-- Exercise instructions --
Please return each line of the listing exactly as given.

-- Recorded data --
--

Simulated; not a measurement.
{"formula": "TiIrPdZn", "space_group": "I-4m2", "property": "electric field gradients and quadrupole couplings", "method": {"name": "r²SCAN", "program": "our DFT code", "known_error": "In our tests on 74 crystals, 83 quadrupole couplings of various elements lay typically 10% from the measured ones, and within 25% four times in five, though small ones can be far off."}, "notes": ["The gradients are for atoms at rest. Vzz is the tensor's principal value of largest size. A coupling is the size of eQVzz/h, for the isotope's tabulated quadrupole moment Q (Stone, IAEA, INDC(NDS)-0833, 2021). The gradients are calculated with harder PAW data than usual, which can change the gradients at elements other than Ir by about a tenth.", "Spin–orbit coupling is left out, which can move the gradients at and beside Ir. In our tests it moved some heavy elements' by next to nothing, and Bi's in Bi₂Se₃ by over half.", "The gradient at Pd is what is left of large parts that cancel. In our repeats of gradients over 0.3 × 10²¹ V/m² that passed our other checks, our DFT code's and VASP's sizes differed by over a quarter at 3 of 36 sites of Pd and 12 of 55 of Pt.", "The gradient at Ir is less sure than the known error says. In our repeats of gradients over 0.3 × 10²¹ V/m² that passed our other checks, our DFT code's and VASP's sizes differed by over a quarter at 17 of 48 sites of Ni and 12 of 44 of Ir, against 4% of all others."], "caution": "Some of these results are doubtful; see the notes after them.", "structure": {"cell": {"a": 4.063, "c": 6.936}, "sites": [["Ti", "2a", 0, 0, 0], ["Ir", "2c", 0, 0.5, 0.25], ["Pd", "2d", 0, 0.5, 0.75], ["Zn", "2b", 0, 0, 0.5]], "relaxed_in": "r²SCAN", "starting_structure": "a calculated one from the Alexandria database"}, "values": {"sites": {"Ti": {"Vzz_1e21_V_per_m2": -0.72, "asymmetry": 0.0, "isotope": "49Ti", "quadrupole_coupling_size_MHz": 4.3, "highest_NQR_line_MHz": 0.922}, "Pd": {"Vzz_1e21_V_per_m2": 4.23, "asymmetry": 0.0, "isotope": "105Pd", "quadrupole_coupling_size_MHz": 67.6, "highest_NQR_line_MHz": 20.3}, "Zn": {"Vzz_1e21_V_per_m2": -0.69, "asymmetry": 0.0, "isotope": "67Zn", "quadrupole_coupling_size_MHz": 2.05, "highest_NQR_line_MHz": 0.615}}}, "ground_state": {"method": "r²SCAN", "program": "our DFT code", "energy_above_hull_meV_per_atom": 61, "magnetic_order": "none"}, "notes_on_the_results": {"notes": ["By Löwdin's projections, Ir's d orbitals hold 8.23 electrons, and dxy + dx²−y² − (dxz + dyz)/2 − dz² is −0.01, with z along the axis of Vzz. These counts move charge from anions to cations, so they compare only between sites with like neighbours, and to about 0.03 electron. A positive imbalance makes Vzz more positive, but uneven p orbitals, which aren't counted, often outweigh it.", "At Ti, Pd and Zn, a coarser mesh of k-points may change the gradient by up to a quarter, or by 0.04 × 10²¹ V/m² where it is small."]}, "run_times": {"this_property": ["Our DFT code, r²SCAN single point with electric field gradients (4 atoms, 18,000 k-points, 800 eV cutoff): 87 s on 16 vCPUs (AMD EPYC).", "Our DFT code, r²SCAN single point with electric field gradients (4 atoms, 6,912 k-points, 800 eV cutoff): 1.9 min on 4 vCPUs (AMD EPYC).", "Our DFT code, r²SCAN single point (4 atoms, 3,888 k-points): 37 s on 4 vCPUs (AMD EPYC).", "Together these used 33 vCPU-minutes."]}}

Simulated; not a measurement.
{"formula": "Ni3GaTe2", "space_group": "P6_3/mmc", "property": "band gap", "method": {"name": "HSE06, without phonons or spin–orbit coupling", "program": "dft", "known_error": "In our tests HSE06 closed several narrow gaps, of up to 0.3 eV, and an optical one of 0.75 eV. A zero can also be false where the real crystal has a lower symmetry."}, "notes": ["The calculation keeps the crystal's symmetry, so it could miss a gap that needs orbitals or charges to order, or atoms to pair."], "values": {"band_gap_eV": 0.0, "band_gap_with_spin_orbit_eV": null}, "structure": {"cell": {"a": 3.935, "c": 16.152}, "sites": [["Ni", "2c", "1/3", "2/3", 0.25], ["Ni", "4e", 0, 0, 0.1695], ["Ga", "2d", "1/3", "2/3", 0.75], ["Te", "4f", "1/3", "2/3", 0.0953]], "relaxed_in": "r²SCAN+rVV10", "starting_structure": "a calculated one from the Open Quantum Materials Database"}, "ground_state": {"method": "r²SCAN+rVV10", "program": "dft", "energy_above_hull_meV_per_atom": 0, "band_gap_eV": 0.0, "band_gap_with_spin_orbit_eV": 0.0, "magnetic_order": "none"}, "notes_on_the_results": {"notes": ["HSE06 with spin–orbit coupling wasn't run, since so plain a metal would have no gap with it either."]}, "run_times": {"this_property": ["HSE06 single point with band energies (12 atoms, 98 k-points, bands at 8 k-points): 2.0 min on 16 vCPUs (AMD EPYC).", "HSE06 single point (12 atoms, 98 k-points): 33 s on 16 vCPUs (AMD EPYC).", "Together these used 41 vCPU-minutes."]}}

--

-- Task solution --
Simulated; not a measurement.
{"formula": "TiIrPdZn", "space_group": "I-4m2", "property": "electric field gradients and quadrupole couplings", "method": {"name": "r²SCAN", "program": "our DFT code", "known_error": "In our tests on 74 crystals, 83 quadrupole couplings of various elements lay typically 10% from the measured ones, and within 25% four times in five, though small ones can be far off."}, "notes": ["The gradients are for atoms at rest. Vzz is the tensor's principal value of largest size. A coupling is the size of eQVzz/h, for the isotope's tabulated quadrupole moment Q (Stone, IAEA, INDC(NDS)-0833, 2021). The gradients are calculated with harder PAW data than usual, which can change the gradients at elements other than Ir by about a tenth.", "Spin–orbit coupling is left out, which can move the gradients at and beside Ir. In our tests it moved some heavy elements' by next to nothing, and Bi's in Bi₂Se₃ by over half.", "The gradient at Pd is what is left of large parts that cancel. In our repeats of gradients over 0.3 × 10²¹ V/m² that passed our other checks, our DFT code's and VASP's sizes differed by over a quarter at 3 of 36 sites of Pd and 12 of 55 of Pt.", "The gradient at Ir is less sure than the known error says. In our repeats of gradients over 0.3 × 10²¹ V/m² that passed our other checks, our DFT code's and VASP's sizes differed by over a quarter at 17 of 48 sites of Ni and 12 of 44 of Ir, against 4% of all others."], "caution": "Some of these results are doubtful; see the notes after them.", "structure": {"cell": {"a": 4.063, "c": 6.936}, "sites": [["Ti", "2a", 0, 0, 0], ["Ir", "2c", 0, 0.5, 0.25], ["Pd", "2d", 0, 0.5, 0.75], ["Zn", "2b", 0, 0, 0.5]], "relaxed_in": "r²SCAN", "starting_structure": "a calculated one from the Alexandria database"}, "values": {"sites": {"Ti": {"Vzz_1e21_V_per_m2": -0.72, "asymmetry": 0.0, "isotope": "49Ti", "quadrupole_coupling_size_MHz": 4.3, "highest_NQR_line_MHz": 0.922}, "Pd": {"Vzz_1e21_V_per_m2": 4.23, "asymmetry": 0.0, "isotope": "105Pd", "quadrupole_coupling_size_MHz": 67.6, "highest_NQR_line_MHz": 20.3}, "Zn": {"Vzz_1e21_V_per_m2": -0.69, "asymmetry": 0.0, "isotope": "67Zn", "quadrupole_coupling_size_MHz": 2.05, "highest_NQR_line_MHz": 0.615}}}, "ground_state": {"method": "r²SCAN", "program": "our DFT code", "energy_above_hull_meV_per_atom": 61, "magnetic_order": "none"}, "notes_on_the_results": {"notes": ["By Löwdin's projections, Ir's d orbitals hold 8.23 electrons, and dxy + dx²−y² − (dxz + dyz)/2 − dz² is −0.01, with z along the axis of Vzz. These counts move charge from anions to cations, so they compare only between sites with like neighbours, and to about 0.03 electron. A positive imbalance makes Vzz more positive, but uneven p orbitals, which aren't counted, often outweigh it.", "At Ti, Pd and Zn, a coarser mesh of k-points may change the gradient by up to a quarter, or by 0.04 × 10²¹ V/m² where it is small."]}, "run_times": {"this_property": ["Our DFT code, r²SCAN single point with electric field gradients (4 atoms, 18,000 k-points, 800 eV cutoff): 87 s on 16 vCPUs (AMD EPYC).", "Our DFT code, r²SCAN single point with electric field gradients (4 atoms, 6,912 k-points, 800 eV cutoff): 1.9 min on 4 vCPUs (AMD EPYC).", "Our DFT code, r²SCAN single point (4 atoms, 3,888 k-points): 37 s on 4 vCPUs (AMD EPYC).", "Together these used 33 vCPU-minutes."]}}

Simulated; not a measurement.
{"formula": "Ni3GaTe2", "space_group": "P6_3/mmc", "property": "band gap", "method": {"name": "HSE06, without phonons or spin–orbit coupling", "program": "dft", "known_error": "In our tests HSE06 closed several narrow gaps, of up to 0.3 eV, and an optical one of 0.75 eV. A zero can also be false where the real crystal has a lower symmetry."}, "notes": ["The calculation keeps the crystal's symmetry, so it could miss a gap that needs orbitals or charges to order, or atoms to pair."], "values": {"band_gap_eV": 0.0, "band_gap_with_spin_orbit_eV": null}, "structure": {"cell": {"a": 3.935, "c": 16.152}, "sites": [["Ni", "2c", "1/3", "2/3", 0.25], ["Ni", "4e", 0, 0, 0.1695], ["Ga", "2d", "1/3", "2/3", 0.75], ["Te", "4f", "1/3", "2/3", 0.0953]], "relaxed_in": "r²SCAN+rVV10", "starting_structure": "a calculated one from the Open Quantum Materials Database"}, "ground_state": {"method": "r²SCAN+rVV10", "program": "dft", "energy_above_hull_meV_per_atom": 0, "band_gap_eV": 0.0, "band_gap_with_spin_orbit_eV": 0.0, "magnetic_order": "none"}, "notes_on_the_results": {"notes": ["HSE06 with spin–orbit coupling wasn't run, since so plain a metal would have no gap with it either."]}, "run_times": {"this_property": ["HSE06 single point with band energies (12 atoms, 98 k-points, bands at 8 k-points): 2.0 min on 16 vCPUs (AMD EPYC).", "HSE06 single point (12 atoms, 98 k-points): 33 s on 16 vCPUs (AMD EPYC).", "Together these used 41 vCPU-minutes."]}}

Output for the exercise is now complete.